AIM OF THE TASK =
List all the terms that appear in quotation marks in the letter about the Board Agreement, in the order in which they first appear in quotation marks.
*** PROVIDED TEXT ***
EX-1 2 a18-16157_1ex1.htm EX-1

Exhibit 1

 

Corporate Headquarters

16941 Keegan Avenue

Carson, California  90746

Phone and Fax: (310) 735-0089

 

 

May 31, 2018

 

Mina Khazani (“Ms. Khazani”) and Mina Khazani Living Trust, Dated May 30, 2007 (the “Trust” and together with Ms. Khazani, the “Stockholder”)

 

Re:                             Board Agreement between U.S. Auto Parts Network, Inc. and Mehran Nia

 

Dear Ms. Khazani,

 

Reference is made to the proposed Board Candidate Agreement (the “Board Agreement”) to be entered into between U.S. Auto Parts Network, Inc. (the “Company”) and Mehran Nia (“Mr. Nia”) pursuant to which Mr. Nia would be appointed to the Company’s Board of Directors, the form of Board Agreement which is set forth as Exhibit A hereto.   Upon execution of the Board Agreement by the Company and Mr. Nia, Stockholder hereby agrees during the Voting Period (as defined in the Board Agreement) to vote all shares of voting capital stock of the Company registered in Stockholder’s name or beneficially owned by Stockholder (as determined by Rule 13d-3 of the Securities Exchange Act of 1934, as amended), including any and all voting securities of the Company legally or beneficially acquired by Stockholder after the date hereof (hereinafter collectively referred to as the “Stockholder Shares”), in accordance with the following provision:  At any annual or special meeting of stockholders of the Company called, or at any adjournment thereof, or in any other circumstances upon which a vote, consent or other approval (including by written consent) is sought from Stockholder with respect to the election of directors or any other matter, Stockholder shall vote (or cause to be voted) the Stockholder Shares on each director nomination or other matter presented for a vote, consent or other approval in accordance with the formal recommendation of a majority of the Board (acting as such).
*** RAW DATA ***
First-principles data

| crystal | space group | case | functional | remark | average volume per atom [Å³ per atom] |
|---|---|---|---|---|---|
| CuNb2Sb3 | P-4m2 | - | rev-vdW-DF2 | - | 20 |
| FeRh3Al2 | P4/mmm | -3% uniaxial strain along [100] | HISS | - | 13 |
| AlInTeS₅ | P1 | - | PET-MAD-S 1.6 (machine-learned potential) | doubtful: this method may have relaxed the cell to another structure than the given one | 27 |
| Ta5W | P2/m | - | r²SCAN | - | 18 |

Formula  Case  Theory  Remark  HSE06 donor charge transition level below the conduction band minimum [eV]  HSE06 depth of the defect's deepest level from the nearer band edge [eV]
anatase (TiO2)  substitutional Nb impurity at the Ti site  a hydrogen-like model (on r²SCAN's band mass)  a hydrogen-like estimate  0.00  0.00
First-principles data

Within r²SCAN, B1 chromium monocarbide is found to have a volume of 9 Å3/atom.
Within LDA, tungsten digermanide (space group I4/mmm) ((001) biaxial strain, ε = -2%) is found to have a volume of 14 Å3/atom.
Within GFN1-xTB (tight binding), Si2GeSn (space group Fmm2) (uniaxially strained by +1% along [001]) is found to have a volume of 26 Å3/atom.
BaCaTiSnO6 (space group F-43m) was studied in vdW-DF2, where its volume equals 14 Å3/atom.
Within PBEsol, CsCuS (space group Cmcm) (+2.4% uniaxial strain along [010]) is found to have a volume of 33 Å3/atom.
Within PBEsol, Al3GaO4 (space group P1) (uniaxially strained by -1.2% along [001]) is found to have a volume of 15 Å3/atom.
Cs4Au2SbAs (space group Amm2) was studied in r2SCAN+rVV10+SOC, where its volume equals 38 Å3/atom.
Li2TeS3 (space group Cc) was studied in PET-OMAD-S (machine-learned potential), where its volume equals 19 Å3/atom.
***
RESPONSE =
- Ms. Khazani
- Trust
- Stockholder
- Board Agreement
- Company
- Mr. Nia
- Stockholder Shares